Too late now

Analysing PDF metadata on arXiv


# The background

Metadata is commonly used for providing additional information in files that is typically also readable by computer programs. It can be very useful for automated extraction of things, such as the now popular machine learning, if for some reason you wanted to train a model to predict the next title based on your favourite papers locally. But I don't want to do that, at least not yet. I just want to have a tool that knows how to read a PDF file's metadata and use some of that data for keeping track of my paper collection. Seems simple: files include metadata, machines can extract that data, and I can write some glue code.

But the problem is, not all files include the metadata.

I can understand not all people bother to include metadata fields for quick things they put into a PDF, but for things such as published academic papers I would hope otherwise, with more care taken. To me, it is a mark of care. (Though I'm probably already guilty of going against this myself).

Sure, there are automated tools for trying to extract common pieces of metadata from the main content of files but I don't want some heuristic things, I want what the author put the title as, or their own names. Conveniently, these academic papers are uploaded to repositories that require them to input basic information such as the title and authors of the paper. Because the platforms have the data themselves, they could easily add it to the PDF file if it doesn't already exist. Now, I don't have any particular influence over these repositories, and I can understand them wanting to not interfere with the built artifacts (for reproducibility or otherwise), so we can switch back to the original authors...

Rather than just speaking from my experience of downloading papers, I thought I'd try and have a look at some data. ArXiv is a popular repository for papers in my field, particularly because it is open-access. They handily publish archives of their PDFs, grouped by the year and month they were submitted, so we can play around with some of that. That also happens to be a lot of papers, so I've just selected a few yearmonths and worked with those. You can find the scripts for processing, if you want to try with more data for instance, on my GitHub:

# The data

## Titles

So, lets start with how many papers had a title specified in the metadata:

Well, that isn't too promising. It doesn't seem to be increasing much over the duration.

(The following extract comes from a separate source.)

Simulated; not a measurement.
{"formula": "CuSbS2", "space_group": "Pnma", "property": "point defect", "of": {"defect": "N on S's site", "site": ["S", "4c", 0.1216, 0.25, 0.3224]}, "method": {"name": "r²SCAN+rVV10 supercell at one k-point, searched from several starting structures in PBEsol, corrected for its size, and set against HSE06's band edges", "program": "VASP 6.6.1, with our DFT code for the band edges and the permittivity, and pydefect 0.10.1 for the correction", "known_error": "Twenty-four acceptors' levels were 0.26 eV from measured ones on average, and mostly too deep; formation energies were 0.5 eV off for Schottky and Frenkel pairs, nearly all in halides, and a like calculation of neutral oxygen vacancies was 0.8 eV off."}, "notes": ["Charges from +1 to −1 were calculated, in a supercell of 64 atoms whose images lie 9.7 Å apart. There, at one mean-value k-point, away from Γ, VASP relaxed seven defect structures with PBEsol, and then, with r²SCAN+rVV10, the best at each charge that the defect held. A relaxation stops, often at its first step in the second functional, once it is predicted to gain under 4 meV more in the first or 8 meV in the second, and that gain is counted. One that runs out of steps may have up to 50 meV left. The size correction (after Kumagai and Oba) uses a static permittivity of 15 to 38 by axis. Of two sites it is on the one that is lowest at a charge of −1, by 0.32 eV in PBEsol. Its other charges were started only there, and on another site its levels may differ.", "N₂ is taken as no richer than at 1000 K and 1 bar, and all else is at 0 K.", "The remaining notes are on the crystal's structure and ground state.", "r²SCAN+rVV10 puts Cu's and Ag's filled d levels too high, so such a compound's gap is typically 0.6 to 1.1 eV too narrow, and can close."], "caution": "Some of these results are doubtful; see the notes after them.", "structure": {"cell": {"a": 6.045, "b": 3.772, "c": 14.41}, "sites": [["Cu", "4c", 0.2458, 0.25, 0.1736], ["Sb", "4c", 0.2738, 0.25, 0.9364], ["S", "4c", 0.1216, 0.25, 0.3224], ["S", "4c", 0.378, 0.25, 0.5986]], "relaxed_in": "r²SCAN+rVV10", "starting_structure": "a measured one from the Crystallography Open Database"}, "values": {"host_band_gap_eV": 1.62, "stable_charges": [0, -1], "further_charges_may_be_stable": true, "transition_levels": [{"charges": "0/-1", "above_valence_band_eV": null, "below_conduction_band_eV": null}], "formation_energy_with_fermi_level_at_valence_band_top_eV": {"+1": 3.06, "0": null, "-1": 2.97}, "formation_energy_with_fermi_level_in_mid_gap_eV": 2.16, "growth_for_these_energies": {"favours_the_defect": "most", "chemical_potentials_from_elements_at_0_K_eV": {"N": -1.03, "S": -0.53}, "in_equilibrium_with": ["N₂ gas at 1000 K and 1 bar", "elemental Sb", "solid Cu₉Sb₄S₁₂ (structure by analogy)"]}, "unpaired_electrons": {"0": 1, "-1": 0}}, "ground_state": {"method": "r²SCAN+rVV10", "program": "our DFT code", "energy_above_hull_meV_per_atom": 2, "magnetic_order": "none"}, "notes_on_the_results": {"notes": ["Aligned by the mean electrostatic potential, HSE06's valence-band top lies 0.55 eV below r²SCAN+rVV10's, and its conduction-band bottom 0.08 eV above r²SCAN+rVV10's, whose gap is 0.99 eV with the supercell's settings. These values leave out spin–orbit coupling, which hardly changes the ground state's gap. Unless it is said below, a deep level stays put while those edges move, so its depth changes by that edge's shift.", "It isn't clear whether one of its orbitals shifts with a band edge from r²SCAN to HSE06, which leaves its acceptor level (between 0.17 and 0.58 eV above the valence-band top) unsettled.", "At a charge of −1, it has 2 Cu at 1.97 to 2.04 Å and 2 Sb at 2.11 Å, where S had 2 Cu at 2.27 Å and 2 Sb at 2.58 Å. At a charge of 0, with one unpaired electron and 32% of the atoms' spin on two Cu and one N, it has 2 Cu at 1.97 to 2.01 Å and 2 Sb at 2.13 Å, where S had 2 Cu at 2.27 Å and 2 Sb at 2.58 Å.", "These energies put the crystal 2 meV per atom above its competing phases of other formulas, which is within the functional's error, so it is taken as level with them, which narrows the chemical potentials' range or fixes them.", "At a charge of 0 the defect can capture an electron from the conduction-band bottom, which frees 1.04 eV. Its luminescence isn't settled, since its level (0/−1) turns on whether one of its orbitals moves with a band edge, which is in doubt, so these numbers are only for information. The atoms then move, by 1.6 amu^½ Å in mass-weighted distance, and give 0.11 eV to phonons, so the emission peaks at 0.93 eV. Of that relaxation, 0.06 eV is the correction for the cell's size, mostly for the ions' polarisation beyond it. The motion and its forces are only those within the cell. They relax too little within the cell for the phonons' energy to be told from noise, but by a classical estimate the band is 0.18 eV wide at half its height at 300 K. As it came, that energy is 31 meV, for a Huang–Rhys factor of 3.7, which is only for information. The two states' parabolas cross 1.9 eV up, which is the classical barrier to capture without light. Any error in HSE06's gap passes into these energies.", "These numbers aren't settled, and are only for information. With the Fermi level at the valence-band top, the formation energy came out at 2.39 eV at a charge of 0. Counted from the valence-band top, the runs put the level (0/−1) at 0.58 eV.", "At a charge of +1, where it isn't stable, the last carriers may be the band's own, which only so small a cell holds near the defect. Only the nearest neighbours are listed, so longer bonds may be left out.", "The remaining notes are on the crystal's structure and ground state.", "Learned potentials relaxed some other structures of this formula and put them higher, and DFT didn't calculate them, so one may still be lower."]}, "run_times": {"this_property": ["Our DFT code, r²SCAN single point, 2 runs (16 atoms): 13 s (30 k-points) and 25 s (120 k-points) on 4 vCPUs (Intel Xeon).", "Our DFT code, r²SCAN single point with band energies (16 atoms, 30 k-points, bands at 56 k-points): 8 s on 16 vCPUs (AMD EPYC).", "Our DFT code, r²SCAN single point with band energies, 5 runs (16 atoms): from 12 s (30 k-points, bands at 15 k-points) to 23 s (30 k-points, bands at 29 k-points) on 4 vCPUs, summing to 89 s.", "Our DFT code, HSE06 single point with band energies (16 atoms, 64 k-points, bands at 4 k-points): 4.4 min on 16 vCPUs (AMD EPYC).", "Our DFT code, r²SCAN DFPT Γ-point phonons, permittivity and Born charges with their ground state (16 atoms, 80 k-points, further k-points of its own for the field's response): 1.9 min on 16 vCPUs (AMD EPYC).", "pydefect, finite-size charge corrections, 12 runs: 2 to 5 s each on 4 vCPUs (AMD EPYC), summing to 38 s.", "Its runs, timed or not, include those on the perfect crystal, and any on an element, but not those behind its hull of competing phases."]}}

Might as well have a look at the distribution of the title lengths while we're here:

Oh, and yeah, lets remove the zero from that... (note the y-axis)

## Authors

Given the data for titles, I don't have much of an expectation that authors are specified in the metadata either:

About what we expected, how about the distribution of lengths?

And again without the 0 ones...

# Other oddities

So, there's some strong evidence for papers often not having sufficient simple metadata embedded in the PDF. But, hold on, the length distributions look interesting, I'd expect the papers with a title to have one with reasonable length.

what would a one letter title look like??

Well, here you go


Yes, that is a space on the second row. Maybe PDF parsing isn't completely accurate (given the unicode value) but that seems not too egregious.

Titles with 42 characters were actually the most common after those with 0, just under a thousand of them. At least there are some reasonable length titles in there. Though, looking at the most common titles, Submitted to INTERSPEECH, Overleaf Example, A template for the arxiv style, and simply Title are... interesting.

As for authors there are some better contenders at the low character count, but - (the most popular of length 1) doesn't seem right. Some of the most popular authors are Anonymous Submission, Author name(s) withheld, IEEE, and Author, and - again.